▶ **PASSAGE FOR REVIEW**:
____

4.0434 Names; Kinship (2/44)

Elaine Brennan & Allen Renear (EDITORS@BROWNVM.BITNET)
Tue, 28 Aug 90 22:13:46 EDT

Humanist Discussion Group, Vol. 4, No. 0434. Tuesday, 28 Aug 1990.


(1) Date: Mon, 27 Aug 90 22:56:36 EDT (21 lines)
From: Julie Falsetti <JEFHC@CUNYVM>
Subject: names for people

(2) Date: Sun, 26 Aug 90 12:38 PDT (23 lines)
From: KESSLER <IME9JFK@UCLAMVS.BITNET>
Subject: Re: 4.0422 Kinship

(1) --------------------------------------------------------------------
Date: Mon, 27 Aug 90 22:56:36 EDT
From: Julie Falsetti <JEFHC@CUNYVM>
Subject: names for people

Regarding names in general, Julian Jaynes in "The Origin of
Consciousness in the Breakdown of the Bicameral Mind" suggests
that people first had names in the Mesolithic era (10,000 -
8,000 B.C.) Because of a warming trend, the populations
were larger and more fixed. Also the people lived longer and
the groups became larger so it was necessary to distinguish
the members. He mentions the question of names in reference
to the hallucinatory voices he claims these people heard emmanating
from the right half of the brain. That the voices were now
from 'named' persona they played an even greater role in
individual behavior.

____

▶ **WHAT TO WORK ON**:
Use the Humanist Discussion Group digest on names and kinship to answer these, one line each, numbered the same way.
1. What subject line does the message from KESSLER carry?
2. In which era does Julian Jaynes suggest people first had names?
3. From which half of the brain does he claim the hallucinatory voices came?

▶ **ENTRIES SUPPLIED**:
____

{"formula": "BaTiO3", "space_group": "P4mm", "property": "a dopant's or impurity's charge states, levels and formation energy", "of": {"defect": "Sb on Ti's site"}, "series": ["Guests on Ti's site in BaTiO3 (P4mm)", "Sb on Ti's site in different crystals"], "results": {"r²SCAN": {"method": {"name": "r²SCAN supercell at one k-point, searched from several starting structures in PBEsol, corrected for its size, and set against HSE06's band edges, with the energies of the states that are stable or nearly so from a larger supercell of 130 atoms", "program": "VASP 6.6.1 for the supercells and the alignment of the band edges, and our DFT code for the host's permittivities, gap in HSE06 and competing phases, with our own scripts for the search, the relaxations and the size correction", "known_error": "As it's run here, 16 levels of single donors were 0.12 eV from measured ones on average, or 39% of their mean depth. It gave no value for 4 more, which may be the harder ones. The tests of the method as it's run here weren't blind: the calculation, and our rules for which values count, were refined after results on those cases had been seen, though nothing was fitted to them. With earlier builds and no larger supercell, a blind test missed our pass mark on 20 donors, whose depths were 0.15 eV from measured ones on average (75% of the mean depth). Formation energies were checked only for 8 interstitial 3d metals in Si, and were 0.43 eV (16%) from measured ones on average, and mostly too low.", "formation_energies": "They are VASP's, all raised by 0.16 eV, which is our DFT code's difference from it on single points at a charge of +1, each with its own elements. That is because VASP's PAW files here are lighter."}, "values": {"host_band_gap_in_HSE06_eV": 3.31, "stable_charges": [1, 0], "transition_levels": [{"charges": "+1/0", "rests_on": "a hydrogen-like model with r²SCAN's band mass", "above_valence_band_eV": 3.31, "below_conduction_band_eV": 0.0, "kind": "shallow donor"}], "formation_energy_with_fermi_level_at_valence_band_top_eV": {"+1": 3.24, "0": 6.55}, "formation_energy_with_fermi_level_in_mid_gap_eV": 4.89, "growth_for_these_energies": {"chemical_potentials_from_elements_at_0_K_eV": {"Sb": 0.0, "Ti": 0.0}}}, "bader_charges": {"method": "Bader's partition of r²SCAN's density in our DFT code, on VASP's structures and spins, in units of e. They are usually much smaller than formal charges.", "by_the_cell's_charge": {"+1": {"guest": 3.07, "atom_that_it_replaces": 2.3, "nearest_neighbours": [{"element": "O", "count": 6, "mean_charge": -1.35, "in_the_perfect_crystal": -1.29}]}}}, "second_code": {"method": "Our DFT code repeated the stable states in r²SCAN as single points on VASP's structures and spins, with its own PAW files and its own energies of the elements. It then searched each for a lower electronic state, with the spin free and the atoms held. The structures, the band edges, any change in a larger supercell and any hydrogen-like estimate are taken from the first calculation, so those aren't checked.", "formation_energy_from_the_elements_in_mid_gap": {"VASP_eV": 4.73, "dft_eV": 4.89, "difference_as_percent": 3.4}, "search_by_charge": {"+1": "It found no state more than 0.05 eV lower."}}}, "HSE06": {"method": {"name": "HSE06 supercell at one k-point, with the atoms relaxed from where r²SCAN left them after a search in PBEsol, and corrected for its size, with r²SCAN's changes of energy in a larger supercell of 130 atoms", "program": "Our DFT code, after the semilocal runs in VASP 6.6.1, with our own scripts for the search, the relaxations and the size correction", "known_error": "As it's run here, 19 levels of single donors were 0.10 eV from measured ones on average, or 32% of their mean depth. It gave no value for 1 more, which may be the harder ones. The tests of the method as it's run here weren't blind: the calculation, and our rules for which values count, were refined after results on those cases had been seen, though nothing was fitted to them. With an earlier build of VASP, no larger supercell and the atoms held, a blind test missed our pass mark on 20 donors, whose depths were 0.13 eV from measured ones on average (59% of the mean depth)."}, "values": {"host_band_gap_eV": 3.37, "stable_charges": [1, 0, -1], "transition_levels": [{"charges": "+1/0", "above_valence_band_eV": 3.14, "below_conduction_band_eV": 0.23}, {"charges": "0/-1", "above_valence_band_eV": 3.28, "below_conduction_band_eV": 0.09}], "capture_of_a_carrier": {"charge_before": 0, "captures": "hole", "zero_phonon_line_eV": 3.14, "relaxation_energy_eV": 0.91, "mean_phonon_energy_meV": 83, "huang_rhys_factor": 11.0, "classical_barrier_to_nonradiative_capture_eV": 1.37, "emission_peak_if_radiative_eV": 2.23, "emission_width_at_300_K_eV": 0.67}}}, "DD-RSH-CAM": {"method": {"name": "DD-RSH-CAM supercell at one k-point, with the atoms relaxed from where r²SCAN left them after a search in PBEsol, and corrected for its size, with r²SCAN's changes of energy in a larger supercell of 130 atoms", "program": "Our DFT code, after the semilocal runs in VASP 6.6.1, with our own scripts for the search, the relaxations and the size correction", "known_error": "As it's run here, 20 levels of single donors were 0.15 eV from measured ones on average, or 50% of their mean depth, and mostly too deep. The tests of the method as it's run here weren't blind: the calculation, and our rules for which values count, were refined after results on those cases had been seen, though nothing was fitted to them. With an earlier build of VASP, no larger supercell and the atoms held, a blind test missed our pass mark on 17 donors, whose depths were 0.19 eV from measured ones on average (79% of the mean depth)."}, "values": {"host_band_gap_eV": 4.35, "stable_charges": [1, 0, -1], "transition_levels": [{"charges": "+1/0", "above_valence_band_eV": 3.39, "below_conduction_band_eV": 0.97}, {"charges": "0/-1", "above_valence_band_eV": 4.06, "below_conduction_band_eV": 0.29}], "capture_of_a_carrier": {"charge_before": 0, "captures": "hole", "zero_phonon_line_eV": 3.39, "relaxation_energy_eV": 1.05, "mean_phonon_energy_meV": 83, "huang_rhys_factor": 12.7, "classical_barrier_to_nonradiative_capture_eV": 1.29, "emission_peak_if_radiative_eV": 2.33, "emission_width_at_300_K_eV": 0.72}}}}, "agreement": "The functionals r²SCAN, HSE06 and DD-RSH-CAM agree that this defect can turn positive (a donor level), but not on whether it can also turn negative (an acceptor level): in r²SCAN it is stable at a charge of +1 and 0; in HSE06 and DD-RSH-CAM at +1, 0 and −1. A level counts here however deep it is, and needn't dope the crystal. Of the levels that can be compared, (+1/0) differs most: r²SCAN, HSE06 and DD-RSH-CAM put it 100%, 93% and 78% of the way up their gaps, and differ by 22% of the gap. In r²SCAN it is taken as shallow, with a hydrogen-like model's depth. These results aren't independent: the hybrids start from r²SCAN's structures and spins, or from each other's, and try no other charge, and r²SCAN takes HSE06's band edges.", "formation_energy_from_the_elements_in_mid_gap": {"about": "The guest comes from its element at 0 K, and any atom that it replaces returns to its own, so no compound limits their chemical potentials. The Fermi level is in the middle of HSE06's gap, and each method has its own lowest charge there. The elements have r²SCAN's structures and magnetic orders in each method, but for weak moments and moves worth under 0.05 eV, and any change that r²SCAN found in a larger supercell is added in each. Unless it's noted otherwise, the r²SCAN and rev-vdW-DF2 values are VASP's, shifted 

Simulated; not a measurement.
{"material": "Pnnm RuAs₂(101) on P4/nmm PrSF(001)", "family": "junctions of semiconductors and insulators", "design": {"substrate": "PrSF", "film": "RuAs2", "fit": 1}, "method": "One abrupt interface between two stoichiometric slabs in vacuum, at 0 K, with the film strained to the substrate. Indices are on the axes of each space group's standard setting. Each crystal was relaxed beforehand in r²SCAN+rVV10 in VASP. The learned potential PET-MAD ranked its faces and endings, and with D3 chose the arrangement, and but for magnetic metals and some other magnets set the film's thinning and inner displacements and each slab's far face, which DFT holds as they are. r²SCAN+rVV10 in our DFT code (PAW, 480 eV, dipole correction) relaxed up to 6 Å on each side of the interface, and the same atoms of each slab alone, for up to three pairs of endings. The values are those of the pair with the highest work of separation less the cost of its two cuts, which is the potential's less what the bare slabs gain in DFT. Band edges are those of the unstrained bulk crystals in HSE06, plus any spin–orbit shift from r²SCAN in VASP, lined up by the atoms' potentials in each slab's middle, and followed to the interface along any field there.", "check_against_measurements": {"summary": "The valence offsets were compared with published measurements on 103 pairs, whatever face was measured, and the conduction offsets on 40, many of them derived from measured gaps. They were 0.91 and 0.93 eV off (root mean square). Half of the valence offsets were within 0.38 eV, but 19 missed by over 1 eV, and the worst by 3.9 eV. Sorted afterwards, those with a face that is said to be made neutral by a partly filled plane, or with a warning of a field, did no better than predicting no change, and those with a gap of over 6 eV were about 1.2 eV off. The work and the dipole are unchecked. About a fifth of the library was added after this comparison: most of its magnets, ordered alloys and semimetals, every crystal of over 24 atoms, and those with Pr, Nd or a noble gas.", "properties": {"valence offset": {"bar": "missed, with a mean error in a change of 0.92 eV, against a bar of 0.35 and 1.76 for predicting no change", "least_change_taken_as_resolved": "0.95 eV"}, "conduction offset": {"bar": "missed, with a mean error in a change of 0.70 eV, against a bar of 0.35 and 1.42 for predicting no change", "least_change_taken_as_resolved": "0.95 eV"}}}, "warnings": ["The 4f electrons of Pr are held in the core, as for a trivalent atom, by pslibrary's PAW files with an added f projector that was set by agreement with VASP.", "In real PrSF, 4f levels can lie inside this gap, which may then be narrower, and neither code has them.", "Nothing tests how far the two crystals would react in time, or whether this interface could be grown. Other faces, endings or oxygen contents can give very different values."], "caution": "Some of these results are doubtful; see 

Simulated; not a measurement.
{"formula": "Au(SeO3)Cl", "space_group": "P-1", "property": "point defect", "of": {"defect": "Co on Au's site", "site": ["Au", "2i", 0.003, 0.5801, 0.1864]}, "method": {"name": "r²SCAN+rVV10 supercell at one k-point, searched from several starting structures in PBEsol, corrected for its size, and set against HSE06's band edges", "program": "VASP 6.6.1, with our DFT code for the band edges and the permittivity, and pydefect 0.10.1 for the correction", "known_error": "Twenty-nine levels of Ti to Cu, nearly all in tetrahedral semiconductors, were 0.2 eV from measured ones on average, but both in gaps of over 3.5 eV were 0.8 too high; formation energies were 0.5 eV off for Schottky and Frenkel pairs, nearly all in halides, and a like calculation of neutral oxygen vacancies was 0.8 eV off."}, "notes": ["Charges from +2 to −2 were calculated, in a supercell of 72 atoms whose images lie 10.8 Å apart. There, at one mean-value k-point, away from Γ, VASP relaxed 29 defect structures with PBEsol, and then, with r²SCAN+rVV10, the best at each charge that the defect held. A relaxation stops, often at its first step in the second functional, once it is predicted to gain under 4 meV more in the first or 8 meV in the second, and that gain is counted. One that runs out of steps may have up to 50 meV left. The size correction (after Kumagai and Oba) uses a static permittivity of 4.0 to 8.3 by axis. Of three sites it is on the one that is lowest at a charge of 0, by 0.15 and 0.51 eV in PBEsol. Its other charges were started only there, and on another site its levels may differ.", "The remaining notes are on the crystal's structure and ground state.", "In our tests on compounds of Rh, Ir, Pd, Pt or Au with oxygen or a halogen, the gap in r²SCAN+rVV10 was typically 30 to 50% narrower than HSE06's, which may itself be too wide."], "caution": "Some of these results are doubtful; see the notes after them.", "values": {"host_band_gap_eV": 2.75, "stable_charges": [1, 0, -1], "transition_levels": [{"charges": "+1/0", "above_valence_band_eV": 0.56, "below_conduction_band_eV": 2.19}, {"charges": "0/-1", "above_valence_band_eV": 2.33, "below_conduction_band_eV": 0.43}], "formation_energy_with_fermi_level_at_valence_band_top_eV": {"+1": 0.43, "0": 0.99, "-1": 3.32}, "formation_energy_with_fermi_level_in_mid_gap_eV": 0.99, "growth_for_these_energies": {"chemical_potentials_from_elements_at_0_K_eV": {"Co": -2.84, "Au": 0.0}, "in_equilibrium_with": ["elemental Au", "solid AuCl₂ from the Materials Project", "solid SeO₂ from the Materials Project", "solid CoAuO₂ from the Materials Project"]}, "unpaired_electrons": {"+1": 3, "0": 2, "-1": 3}, "capture_of_a_carrier": {"charge_before": 1, "captures": "electron", "zero_phonon_line_eV": 2.19, "relaxation_energy_eV": 0.28, "mean_phonon_energy_meV": 66, "huang_rhys_factor": 4.2, "classical_barrier_to_nonradiative_capture_eV": 3.27, "emission_peak_if_radiative_eV": 1.91, "emission_width_at_300_K_eV": 0.35}}, "structure": {"cell": {"a": 4.171, "b": 9.725, "c": 10.543, "alpha": 80.25, "beta": 87.65, "gamma": 86.92}, "sites": [["Au", "1a", 0, 0, 0], ["Au", "1b", 0, 0, 0.5], ["Au", "2i", 0.003, 0.5801, 0.1864], ["Se", "2i", 0.2212, 0.7134, 0.8982], ["Se", "2i", 0.3072, 0.1337, 0.7263], ["Cl", "2i", 0.2719, 0.1992, 0.432], ["Cl", "2i", 0.357, 0.497, 0.654], ["O", "2i", 0.0288, 0.7628, 0.2457], ["O", "2i", 0.0864, 0.0043, 0.6831], ["O", "2i", 0.0695, 0.3982, 0.1261], ["O", "2i", 0.0886, 0.1706, 0.0699], ["O", "2i", 0.3447, 0.6468, 0.0502], ["O", "2i", 0.3766, 0.0459, 0.8788]], "relaxed_in": "r²SCAN+rVV10", "starting_structure": "a measured one from the Crystallography Open Database"}, "ground_state": {"method": "r²SCAN+rVV10", "program": "our DFT code", "energy_above_hull_meV_per_atom": 0, "magnetic_order": "none"}, "notes_on_the_results": {"notes": ["Aligned by the mean electrostatic potential, HSE06's valence-band top lies 0.65 eV below r²SCAN+rVV10's, and its conduction-band bottom 0.46 eV above r²SCAN+rVV10's, whose gap is 1.65 eV with the supercell's settings. These values leave out spin–orbit coupling, which hardly changes the ground state's gap. Unless it is said below, a deep level stays put while those edges move, so its depth changes by that edge's shift.", "At a charge of 0, with two unpaired electrons and 91% of the atoms' spin on one Co, it has 3 O at 1.83 to 1.93 Å and 2 Cl at 2.16 to 2.55 Å, where Au had 3 O at 1.98 to 2.03 Å and 1 Cl at 2.27 Å. At a charge of −1, with three unpaired electrons and 88% of the atoms' spin on one Co, it has 3 O at 1.94 to 2.03 Å and 2 Cl at 2.27 to 2.58 Å, where Au had 3 O at 1.98 to 2.03 Å and 1 Cl at 2.27 Å. At a charge of +1, with three unpaired electrons and 77% of the atoms' spin on one Co, it has 3 O at 1.79 to 1.89 Å and 2 Cl at 2.17 to 2.46 Å, where Au had 3 O at 1.98 to 2.03 Å and 1 Cl at 2.27 Å.", "By these energies the crystal can't form from Cl₂ and O₂ at 1000 K and 1 bar (−1.20 eV for Cl and −1.10 eV for O), so the growth that needs the least of those gases is taken, whether or not it is the best.", "At a charge of +1 the defect can capture an electron from the conduction-band bottom, which frees 2.19 eV. The atoms then move, by 1.6 amu^½ Å in mass-weighted distance, and give 0.28 eV to phonons, so the emission peaks at 1.91 eV. Of that relaxation, 0.10 eV is the correction for the cell's size, mostly for the ions' polarisation beyond it. The motion and its forces are only those within the cell. By the forces that set off that motion, the phonons' mean energy is 66 meV, and so the Huang–Rhys factor is 4.2. That makes the band 0.32 eV wide at half its height in the cold, and 0.35 eV at 300 K. The two states' parabolas cross 3.3 eV up, which is the classical barrier to capture without light. Any error in HSE06's gap passes into these energies. Stiff modes rule the phonons' mean energy, so the Huang–Rhys factor is a lower bound. This isn't the light of a transition within Co's own d or f shells, which wasn't calculated. In our tests in GaN, this method's emission peaks were 0.15 to 0.9 eV too low.", "At a charge of −2 at least one starting structure didn't settle, or rearranged the whole cell, and is left out. Where Co has a partly filled d or f shell, its levels are less sure, since r²SCAN misplaces such a shell.", "With the Fermi level at the valence-band top, the formation energy is 7.99 eV at a charge of −2. By these runs that charge is never stable, and in a larger cell the defect may not keep it.", "The level (+1/0) lies inside r²SCAN's own valence band, and would leave the gap if it moved with that edge to HSE06's. The level (0/−1) lies inside r²SCAN's own conduction band, and would leave the gap if it moved with that edge to HSE06's. An electron that might trap itself beside it wasn't sought. Only the nearest neighbours are listed, so longer bonds may be left out. HSE06 often makes so wide a gap too narrow, by a few tenths of an eV or, in the widest, by over 2 eV, so levels may lie further from one edge or both than is given, and one just inside the true gap may be missed. The edges' error also passes into the formation energies of charged states, and of those with a shallow or localised carrier."]}, "run_times": {"this_property": ["Our DFT code, r²SCAN single point (24 atoms, 24 k-points): 25 s on 4 vCPUs (AMD EPYC).", "Our DFT code, r²SCAN single point (24 atoms, 96 k-points): 20 s on 16 vCPUs (AMD EPYC).", "Our DFT code, r²SCAN single point with band energies, 3 runs (24 atoms, 24 k-points): from 13 s (bands at 30 k-points) to 21 s (bands at 109 k-points) on 16 vCPUs (AMD EPYC), summing to 54 s.", "Our DFT code, HSE06 single point with band energies (24 atoms, 24 k-points, bands at 1 k-point): 4.6 min on 16 vCPUs (Intel Xeon).", "Our DFT code, r²SCAN single point with band energies (24 atoms, 56 k-points, bands at 4 k-points): 14 s on 16 vCPUs (Intel Xeon).", "Our DFT code, r²SCAN DFPT Γ-point phonons, permittivity and Born charges with their ground state (24 atoms, 40 k-points, further k-points of its own for the field's response): 4.0 min on 16 vCPUs (Intel Xeon).", "pydefect, finite-size charge corrections, 29 runs: 2 to 4 s each on 4 vCPUs, summing to 76 s.", "Its runs, timed or not, include those on the perfect crystal, and any on an element, but not those behind its hull of competing phases."]}}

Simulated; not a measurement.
{"compound": "Cu(C8H13O3)2(H2O)", "formula": "C16H28CuO7", "g_per_mol": 395.9, "ligands_with_charges_guessed_from_their_bond_lengths": {"C8H13O3": "CC([O-])=CC(=O)OC(C)(C)C, bound by 2 O", "H2O": "O, bound by 1 O"}, "crystal": "The start is a measured structure (Patnaik et al., 1996, doi:10.1107/S0108270195012157; COD 2004751). As it's used here, it's in Pnma and is made of molecules, with 4 C16H28CuO7 in a primitive cell.", "sought": "its enthalpy of sublimation and vapour pressure", "method": "Plane-wave PAW DFT in VASP 6.6.1, at 520 eV, without spin–orbit coupling. rev-vdW-DF2 relaxed the crystal, with its cell and in its starting symmetry unless a mode at Γ proved clearly unstable, and the free molecule. r²SCAN-D4, r²SCAN+rVV10 and, in all but the dearest crystals, PBE0-D4 are single points on those structures. The compound is taken to stay this crystal and to evaporate whole: melting, other crystal forms, the loss of a ligand and decomposition weren't calculated, so a value doesn't show that it can be sublimed.", "no_result": "The free molecule's relaxation failed, or changed its bonds.", "run_times": ["r²SCAN single point on a molecule, to choose its spin, in VASP, 2 runs (52 atoms): 216 to 573 s each on 16 vCPUs (AMD EPYC).", "rev-vdW-DF2 relaxation of a crystal and its cell in VASP (208 atoms): 2,945 s on 32 vCPUs (AMD EPYC).", "single points on a crystal, up to r²SCAN+rVV10, in VASP (208 atoms): 1,160 s on 32 vCPUs (AMD EPYC).", "rev-vdW-DF2 single point on a molecule in its crystal's shape, in VASP (52 atoms): 357 s on 16 vCPUs (Intel Xeon).", "a search of a molecule's shapes, with the learned potential OrbMol-v2 (52 atoms): 176 s on 8 vCPUs (AMD EPYC).", "rev-vdW-DF2 relaxation of a molecule in VASP, 2 runs (52 atoms): 6,137 to 8,415 s each on 16 vCPUs (AMD EPYC, Intel Xeon)."]}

____

▶ **RESULT BELOW**:
1. Re: 4.0422 Kinship
2. The Mesolithic era (10,000 - 8,000 B.C.)
3. The right half